18 U.S.C. § 2250(a).
[The Positions of the Parties]
Kebodeaux argues that Congress has no authority under Article I to subject him to conviction pursuant to § 2250(a)(2)(A). The government, on the other hand, maintains that its power to criminalize the conduct for which Kebodeaux was originally convicted includes the authority to regulate his movement even after his sentence has expired and he has been unconditionally released.
[The Court’s Reasoning]
[A]s applied to Kebodeaux, SORNA’s registration requirements are not, and cannot be, an attempt to punish the initial crime or to act as a responsible custodian of prisoners; they are merely an effort to protect the public from those who may be dangerous because they once were convicted of a sex offense. By that logic, Congress would have never-ending jurisdiction to regulate anyone who was ever convicted of a federal crime of any sort, no matter how long ago he served his sentence, because he may pose a risk of re-offending.
Indeed, that logic could easily be extended beyond federal crimes: Congress could regulate a person who once engaged in interstate commerce (and was thereby subject to federal jurisdiction) on the ground that he now poses a risk of engaging in interstate commerce again.

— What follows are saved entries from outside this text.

Compound & Symmetry & Case & Theory & Remark & Result \\
\hline
tetragonal intermetallic ZrNbSn & I4/mmm & - & PBEsol & - & formation energy -0.46 eV per atom \\
rhombohedral Pb$_{6}$SnS$_{7}$ (lead tin sulfide) & R$\bar{3}$ & Se on the S site (Se$_{\mathrm{S}}$) (next to 5 Pb and 1 Sn), 7.14% Se & RS-DDH+SOC & doubtful: the cells may differ in a second way, such as a distortion that only some of them made, so their differences needn't come from the stated change & calculated largest spacing between adjacent energy levels near the Fermi level 0.505 eV; calculated energy gap between occupied and unoccupied states 0.505 eV \\
hexagonal ordered ZrBr$_{1.5}$Cl$_{1.5}$ & P$\bar{6}$2m & S on the Br site (S$_{\mathrm{Br}}$), 1 in 9 & r2SCAN+D3(BJ) & - & calculated largest spacing between adjacent energy levels near the Fermi level 0.829 eV; calculated energy gap between occupied and unoccupied states 0.000 eV \\
monoclinic InBNP(010) surface & Cm & 7.5 Å film & HSE06 & - & calculated min. direct gap 1.331 eV \\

Task: estimate the r²SCAN+rVV10 result for Si-doped m-Hf0.5Zr0.5O2 (P21/c), 6.25 cat% Si (epitaxially strained to the (001) plane of the polar phase at -1% biaxial strain, in its own lowest-energy orientation, single Hf15Zr15Si2O64 SQS) (remark: the monoclinic phase is strongly distorted).
Answer: mean Bader charge of Si 3.29 e, mean Bader charge of Hf 2.72 e, mean Bader charge of Zr 2.69 e and mean Bader charge of O -1.37 e

Task: estimate the r²SCAN+rVV10 result for HfO2:Si (Pca2₁, Si on 6.25% of cation sites) ((001) thin film under -3% biaxial strain, one quasirandom Hf30Si2O64 supercell).
Answer: mean Bader charge of Si 3.29 e, mean Bader charge of Hf 2.72 e and mean Bader charge of O -1.38 e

Simulation summary

tetragonal Al5GaScTi in P4/mmm, tetragonal
functional: r2SCAN
V/N: 16.2 A^3/atom

tetragonal LaO3Sr2 in I4/mmm, tetragonal
functional: r2SCAN+rVV10
V/N: 16.9 A^3/atom

orthorhombic Ga2Si4Sr in Cmc21, orthorhombic, NM calculation
functional: r2SCAN
V/N: 20.7 A^3/atom

monoclinic P4Si3 in P21/m, monoclinic
functional: r2SCAN
V/N: 22.4 A^3/atom

hexagonal InNSc2 in P63/mmc, hexagonal
functional: r2SCAN
V/N: 17.1 A^3/atom

monoclinic Ag2CdSe4Sn in P2/m, monoclinic
functional: r2SCAN
V/N: 22.4 A^3/atom

orthorhombic As3Cd2Ga3S3Zn in Pmm2, orthorhombic
functional: r2SCAN
V/N: 23.0 A^3/atom

rhombohedral MgS2V in R-3m, rhombohedral
functional: r2SCAN+rVV10
V/N: 16.7 A^3/atom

First-principles data

| Formula | Space group | System | measured | Functional | Remark | Calculated minimum direct band gap [eV] |
|---|---|---|---|---|---|---|
| AsIO2Th2 | P4mm | - | - | PBEsol | - | 0.157 |
| ordered Mg0.75Zn0.25O | P3m1 | (11-20) in-plane biaxial strain of -3% | - | PBE+D4 | - | 2.226 |
| Hf3ZrO8 | Pmm2 | at 6 GPa | - | HSE06@PBE | - | 6.537 |
| InAlN2 | R-3m | +1% biaxial strain in the (0001) plane, other dimensions held | Al0.5In0.5N (alloy, wurtzite, P63mc): optical gap = 2.56 eV (film, sputtered on sapphire, degenerate n-type 10^20-10^21 cm-3, Burstein-Moss shifted) | GLLB-SC | - | 3.399 |
| In2ClBr | P4/mmm | - | - | GW (G₀W₀@PBE) | - | 2.016 |
| SnSSe | - | sheet | - | LDA (VWN) | - | 1.275 |
| HfTiBr5Cl3 | P1 | +3% biaxial strain in the (001) plane, other dimensions held | - | PBE+D3(BJ) | - | 1.764 |
| rutile (titanium dioxide) | - | - | smallest direct gap = 3.2 eV (rutile) | GW (G₀W₀@PBE) | - | 3.255 |
| wurtzite cadmium sulphide | P63mc | (0001) in-plane biaxial strain of -1.5% | unstrained CdS (P63mc): band gap = 2.42 eV | HSE06 | - | 2.127 |
| O6Sc2SrTi | P4/mmm | - | - | HSE06 | doubtful: the step to a band edge, which was taken from another method's bands, may not hold here | 1.145 |
| ordered KO3Br0.5Cl0.5 | R3m | - | - | HSEsol | - | 5.831 |
| tetragonal PTO | - | (001) plane strained biaxially by +1%, remaining dimensions unchanged | - | GW (G₀W₀@LDA) | - | 4.465 |
| 8H-SiC | P63mc | +0.75% biaxial strain in the (0001) plane | unstrained SiC (cubic, F-43m): smallest direct gap = 6.0 eV (300 K) | PBE+D3(BJ) | - | 3.101 |
| In3GaSe3S | P3m1 | - | - | B3LYP | - | 1.588 |
| zinc silicate | I-42d | - | Zn2SiO4 (willemite, R-3): band gap = 5.4 eV | PBE+D3(BJ) | - | 2.749 |
| O2SnZn | Cmc21 | under 1 GPa | - | LDA | - | 1.326 |
| PbSeTeZn | R3m | - | - | PBEsol | - | 1.317 |
| zinc-blende aluminum nitride | - | (110) in-plane biaxial strain of +1.6% | AlN (F-43m): smallest direct gap = 5.93 eV (film, spectroscopic ellipsometry) | PBE | - | 3.661 |
| LuO6RbTi2 | Amm2 | lattice fixed to that of KLuTi2O6 | - | HSE06 | - | 4.425 |
| ordered Zr0.5Ti0.5O2 | I-4m2 | - | Zr0.5Ti0.5O2 (alloy, Pbcn): band gap = 3.65 eV (diffuse reflectance at room temperature) | PBE | - | 2.471 |
| Cd2MgO3 | P3m1 | under 16 GPa | - | WC | - | 0.161 |
| wolframite-type InVO4 | P2/c | - | - | PBE0 | - | 3.716 |
| ordered WSe0.5Te1.5 | P3m1 | -4.5% uniaxial strain parallel to [1-100] | - | HSE06@PBE | - | 1.500 |
| Al8AsP3Sb4 | R3m | at 4.5 GPa | - | PBE0@PBE | - | 1.522 |
| Cd2In2O5 | P-3m1 | - | - | RPBE+D3 | - | 0.678 |
| Al3Ga2InN6 | P3m1 | -2% uniaxial strain parallel to [0001] | - | HSE06@PBE | - | 2.499 |
| MgCd2ZnO4 | P3m1 | - | - | HSE06@PBE | - | 1.453 |
| Ga4TeSe2S | P3m1 | +3% biaxial strain in the (0001) plane, other dimensions held | - | PBE+D3(BJ) | - | 0.361 |
| GaAl2PAs2 | P3m1 | - | - | PBE0@PBE | - | 2.932 |
| Ca2InTaO6 | P4/mmm | - | - | r²SCAN+D3(BJ) | - | 3.270 |
| In3Al2GaSe4Te2 | - | sheet, +3% uniaxial strain along a shortest lattice vector, other dimensions held | - | PBE+D4 | - | 1.611 |
| BGaNP | Pmm2 | lattice fixed to that of AlBNP | - | HSE06 | - | 0.736 |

Simulation summary

Crystal, Space group, Case, Method, Remark, Result, observed
hexagonal Rh6Sn3B2Bi2, "P-62m, no. 189", -, r2SCAN, -, density 10.34 g/cm³; formation energy ΔEcp relative to the most competing phases 308 meV/atom; crystal binding energy relative to isolated atoms 4.65 eV per atom; DOS at the Fermi level 0.42 per eV per atom, -
AgIn2AsTe2, Cc, -, HSE06, -, calculated bandgap 0.7 eV, -
MnAl2O4 spinel(331) surface, "Fd-3m, no. 227", -, r2SCAN+U, may be polar, E_surf 1.9 J/m², -
Sr3Au4Sn4, Immm, "gap: HSE06, wavelength: 365, period: 100, width: 30, height: 150", an index that was given by hand, with an index that was given by hand, ER of the wire-grid polarizer (WGP) at 365 nm 25.4 dB; pass-axis transmittance of the wire grid at 365 nm 65 %; film refractive index at 365 nm 2.31; optical constant k of the film at 365 nm 2.35, -
monoclinic Rb2GeS3, "C2/m, no. 12", -, r2SCAN+rVV10, -, calculated bandgap 2.6 eV, -
Na3Ti8O16, Pm, -, r2SCAN, -, modulus of rigidity (G) 79 GPa; Young's modulus 201 GPa, -
orthorhombic La3Ge2Cl, "Immm, no. 71", -, r2SCAN, -, "Λ at κ_cum/κL = 0.5 (r2SCAN phonon BTE, 300 K) 29.9 nm; 4-phonon to total scattering rate ratio for heat-carrying modes (phonon BTE, r2SCAN, 300 K) 11.1 %", -
tetragonal CaZn2Ge2, "I4/mmm, no. 139", -, r2SCAN, -, volume 19 Å3/atom, volume 19.23 Å³/atom (diffraction)
rhombohedral ZnInAsSe, "R3m, no. 160", -, r2SCAN, -, optical dielectric constant calculated with r2SCAN 9.00, -
rhombohedral Lu6WO12, "R-3, no. 148", -, Boltzmann equation in r2SCAN, -, "relative coherence contribution to the lattice thermal conductivity at 300 K (BTE, r2SCAN) 11.52 %; max/min LTC anisotropy at 300 K (DFT-r2SCAN + BTE) 1.31; lattice contribution to the thermal conductivity along the least conducting axis at 300 K, calculated by solving the BTE with the r²SCAN functional 3.71 W/(m·K); mean relative phonon linewidth at 300 K (r2SCAN) 2.5 %; avg. lattice thermal conductivity (LTC) at 300 K with the r2SCAN meta-GGA 4.1 W/(m·K)", -
triclinic Fe5(PO4)4, "P-1, no. 2", -, "PBEsol+U, on the structure from r2SCAN+U, of the electrons alone, at long wavelengths", -, birefringence 0.114; refr. index 1.954, -
orthorhombic NaAuGe, "Imm2, no. 44", -, r2SCAN, -, volume 20 Å3/atom, volume 20.09 Å³/atom (diffraction)
pyrochlore Lu2Ti2O7(331) surface, "Fd-3m, no. 227", -, r2SCAN, -, E_surf 1.3 J/m², -
tetragonal ordered ScIn0.75Al0.25, "P4/mmm, no. 123", -, r2SCAN, -, "ωp,mid/ωp,max (principal values) 1; solar absorptivity of a planar surface 47 %; −ε′/ε″ (1064 nm) 0.28; optical reflectance for 1064 nm light 59 %; reflectance contrast between polarisations at 1064 nm 6 points", -
tetragonal Ta4BeAl, "P4/mcc, no. 124", -, r2SCAN, -, volume 16 Å3/atom, -
monoclinic Pr2Dy3Si4, "P21/c, no. 14", -, r2SCAN, 4f moments left out; the magnetic order is undecided, net spin moment 0.1 μ_B/atom, -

{"compound": "TaMoZn4", "space_group": "F-43m, cubic", "method": "PBEsol", "volume [Å³/atom]": 13.9}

Simulation summary

Formula  Space group  Method  Result
La3Sb2Te  Immm  r²SCAN+rVV10, with independent particles  optical constant k of the film at 248 nm 1.89; film n at 248 nm 2.35
La4Co3O9  Pnma  r²SCAN+U with the gap of HSE06, with independent particles  optical constant k of the film at 365 nm 0.00; film n at 365 nm 2.33
Mn4RhS8  C2/m  r²SCAN  absorption length at 30.4 nm (TDDFT) 51.9 nm; absorption length at 58.4 nm (TDDFT) 9.6 nm; TDDFT reflectance at 30.4 nm 0.33 %; TDDFT reflectance at 58.4 nm 22.3 %
ordered Mg0.5Hg0.5Te  R3m  r²SCAN  net spin moment 0.00 μ_B/atom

formula, space group, functional, remark, "energy of mixing ΔE_mix (reference states: Rb3ClBr2 and Rb3ClI2, both in space group Immm) [meV per atom]"
Rb6Cl2I3Br, C2, rev-vdW-DF2, doubtful: it includes the strain energy of another functional's geometry, 3.281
- MgZn5O6 [R3]: DFT-PBEsol elastic stiffness coefficient c13 106.2 GPa, elastic stiffness coefficient c33 204.5 GPa, elastic stiffness coefficient c44 37.29 GPa, isotropic Poisson ratio (VRH) 0.369, speed of sound (longitudinal, polycrystalline) 6.108 km s⁻¹, aggregate shear-wave velocity VS 2.785 km s⁻¹
- InGaS₂ [No. 160]: PBE+D3(BJ) elastic stiffness coefficient c13 12.28 GPa, elastic stiffness coefficient c33 38.07 GPa, elastic stiffness coefficient c44 10.38 GPa
- IrCoSi₂ [No. 123]: DFT-PBE elastic stiffness coefficient c13 209.3 GPa, elastic stiffness coefficient c33 293.5 GPa, elastic stiffness coefficient c44 80.97 GPa, isotropic Poisson ratio (VRH) 0.402
- Zr₂CN [No. 123]: DFT-PBE elastic stiffness coefficient c13 107.0 GPa, elastic stiffness coefficient c33 497.6 GPa, elastic stiffness coefficient c44 160.1 GPa, Drude plasma energy ħω_p averaged over directions 5.988 eV, bare in-plane plasma frequency ωp,ab 5.851 eV, unscreened plasma frequency along c 6.254 eV
- Zn2SeTe [P3m1]: DFT-PBE elastic stiffness coefficient c13 26.34 GPa, elastic stiffness coefficient c33 95.90 GPa, elastic stiffness coefficient c44 19.77 GPa, isotropic Poisson ratio (VRH) 0.291, speed of sound (longitudinal, polycrystalline) 3.883 km s⁻¹, aggregate shear-wave velocity VS 2.109 km s⁻¹
- W₂Se₃Te [No. 164]: PBE+D3(BJ) elastic stiffness coefficient c13 13.64 GPa, elastic stiffness coefficient c33 69.03 GPa, elastic stiffness coefficient c44 24.34 GPa, isotropic Poisson ratio (VRH) 0.187
- B3PAsSb [P3m1]: DFT-PBE elastic stiffness coefficient c13 37.36 GPa, elastic stiffness coefficient c33 312.2 GPa, elastic stiffness coefficient c44 101.0 GPa, isotropic Poisson ratio (VRH) 0.154, Vickers hardness HV from an empirical formula 16.83 GPa, speed of sound (longitudinal, polycrystalline) 7.456 km s⁻¹
- bct Sn [I4/mmm]: PBE+D3 elastic stiffness coefficient c13 46.93 GPa, elastic stiffness coefficient c33 46.49 GPa, elastic stiffness coefficient c44 18.89 GPa, isotropic Poisson ratio (VRH) 0.430, speed of sound (longitudinal, polycrystalline) 2.833 km s⁻¹, aggregate shear-wave velocity VS 0.994 km s⁻¹; vs lab value: Sn (I41/amd): Poisson's ratio = 0.33 (293 K, annealed), longitudinal speed of sound = 3.32 km/s (293 K, isotropic solid), transverse speed of sound = 1600 m/s (298 K, approximate typical value)
- CaFeO₂ [No. 123], on the lattice of CaCuO2: DFT-PBEsol elastic stiffness coefficient c13 48.95 GPa, elastic stiffness coefficient c33 166.4 GPa, elastic stiffness coefficient c44 56.97 GPa, largest on-site spin moment 2.728 μ_B, isotropic Poisson ratio (VRH) 0.224, speed of sound (longitudinal, polycrystalline) 6.982 km s⁻¹
- In₂AlP₂As [No. 119]: DFT-PBEsol elastic stiffness coefficient c13 53.95 GPa, elastic stiffness coefficient c33 95.52 GPa, elastic stiffness coefficient c44 43.43 GPa
- GaAl₄PAs₄ [No. 160]: DFT-PBE elastic stiffness coefficient c13 33.34 GPa, elastic stiffness coefficient c33 139.7 GPa, elastic stiffness coefficient c44 36.67 GPa, isotropic Poisson ratio (VRH) 0.249, Vickers hardness HV from an empirical formula 6.268 GPa, speed of sound (longitudinal, polycrystalline) 5.816 km s⁻¹
- CdHgZnS₃ [No. 156]: DFT-PBE elastic stiffness coefficient c13 38.85 GPa, elastic stiffness coefficient c33 104.0 GPa, elastic stiffness coefficient c44 17.23 GPa, isotropic Poisson ratio (VRH) 0.344, speed of sound (longitudinal, polycrystalline) 3.898 km s⁻¹, aggregate shear-wave velocity VS 1.900 km s⁻¹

Computed values

hexagonal SnY2N (P6_3/mmc, No. 194) | r²SCAN | interband part of Im ε(ω) at a photon energy of 3 eV 9.5 | interband part of Im ε(ω) at a photon energy of 5 eV 6.3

Simulation summary

crystal	case	theory	remark	net growth per cycle (GPC) of Mo at 300 °C [atoms/nm²]
Mo(C6H6)2 + 1,3-CHD thermal ALD of Mo on an Mo(110) substrate	doses: 10 Pa for 2 s then 100 Pa for 10 s, with 5 s purges, chd: 1,3-cyclohexadiene	a mean-field microkinetic model on r2SCAN+rVV10//rev-vdW-DF2 (worse than guessing on published processes)	this model missed its lab check; the model has no sink for the precursor's carbon, so any that stays limits growth; no growth of Mo, with solid C favoured; that may be false, as this functional puts deposition too far uphill	0.00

r2SCAN predicts that a-Zn0.65Ga0.19Sn0.16O1.255 (remark: a learned potential made the glass) has a static dielectric constant of 12.7. r2SCAN gives a-Zn0.63Si0.14W0.14Hf0.09O1.51 (remark: a learned potential made the glass) a static dielectric constant of 13.2. r2SCAN predicts that a-AlSiYOxNy (Al:Si:Y = 63:24:13, O:N = 59:41) (remark: a learned potential made the glass) has a static dielectric constant of 10.5. r2SCAN predicts that amorphous Ge29Si19Se52 (remark: a learned potential made the glass) has a static dielectric constant of 11.9. r2SCAN gives amorphous B40H31N29 at 2.009 g/cm³ (remark: a learned potential made the glass) a static dielectric constant of 6.06. r2SCAN gives a-SiAlZrOxNy (Si:Al:Zr = 64:28:8, O:N = 65:35) (remark: a learned potential made the glass) a static dielectric constant of 8.17. r2SCAN gives a-LaAlHfOxNy (La:Al:Hf = 47:28:25, O:N = 56:44) (remark: a learned potential made the glass) a static dielectric constant of 21.9. r2SCAN gives amorphous Al62Y25Sr13 oxide (remark: a learned potential made the glass) a static dielectric constant of 11.2. r2SCAN predicts that amorphous Si63Al37 oxynitride with 37% N (remark: a learned potential made the glass) has a static dielectric constant of 7.64. r2SCAN predicts that a-AlLaHfOxNy (Al:La:Hf = 57:22:21, O:N = 80:20) (remark: a learned potential made the glass) has a static dielectric constant of 14.6. r2SCAN gives a-Ge0.28As0.23Se0.49 (remark: a learned potential made the glass) a static dielectric constant of 11.0. r2SCAN gives a-Hf0.84Si0.08Ta0.08O2.04 (remark: a learned potential made the glass) a static dielectric constant of 18.6.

In short, the only “rational relation” between § 2250(a)(2)(A)’s application to Kebodeaux and an enumerated federal power is that Kebodeaux was once subject to federal jurisdiction-reasoning that is so expansive that it would put an end to meaningful limits on federal power.
[S]ORNA’s registration requirements and criminal penalty for failure to register as a sex offender, as applied to those, like Kebodeaux, who had already been unconditionally released from federal custody or supervision at the time Congress sought to regulate them, are not “rationally related” or “reasonably adapted” to Congress’ power to criminalize federal sex offenses to begin with. The statute’s regulation of an individual, after he has served his sentence and is no longer subject to federal custody or supervision, solely because he once committed a federal crime, (1) is novel and unprecedented despite over 200 years of federal criminal law, (2) is not “reasonably adapted” to the government’s custodial interest in its prisoners or its interest in punishing federal criminals, (3) is unprotective of states’ sovereign interest over what intrastate conduct to criminalize within their own borders, and (4) is sweeping in the scope of its reasoning. For those reasons, and with high respect for its careful reasoning, the panel majority wrongly decided this case.
Upholding § 2250(a)(2)(A) would go a big step further than has the applicable caselaw, because, unlike § 2250(a)(2)(B), this statute regulates federal sex offenders “generally,” Whaley, 577 F.3d at 259, regardless of whether they engage in interstate activity. The activity criminalized by § 2250(a)(2)(A) is thus not “directed” at interstate commerce in the way that all previously upheld provisions regulating the use of the channels of interstate commerce have been.
The statute is an unlawful expansion of federal power at the expense of the traditional and well-recognized police power of the state. The conviction is REVERSED, and a judgment of dismissal is RENDERED.
- My initial impression was that Kebodeaux is a case upon which few will be able to rely for relief in the trial or appellate courts. At the Advanced Criminal Law Course, I discussed this with federal defenders from the Southern and Eastern Districts of Texas, and they concurred.
- Kebodeaux was, though, one of those rare cases that received en banc review, and I believed that to be another reason to write about it.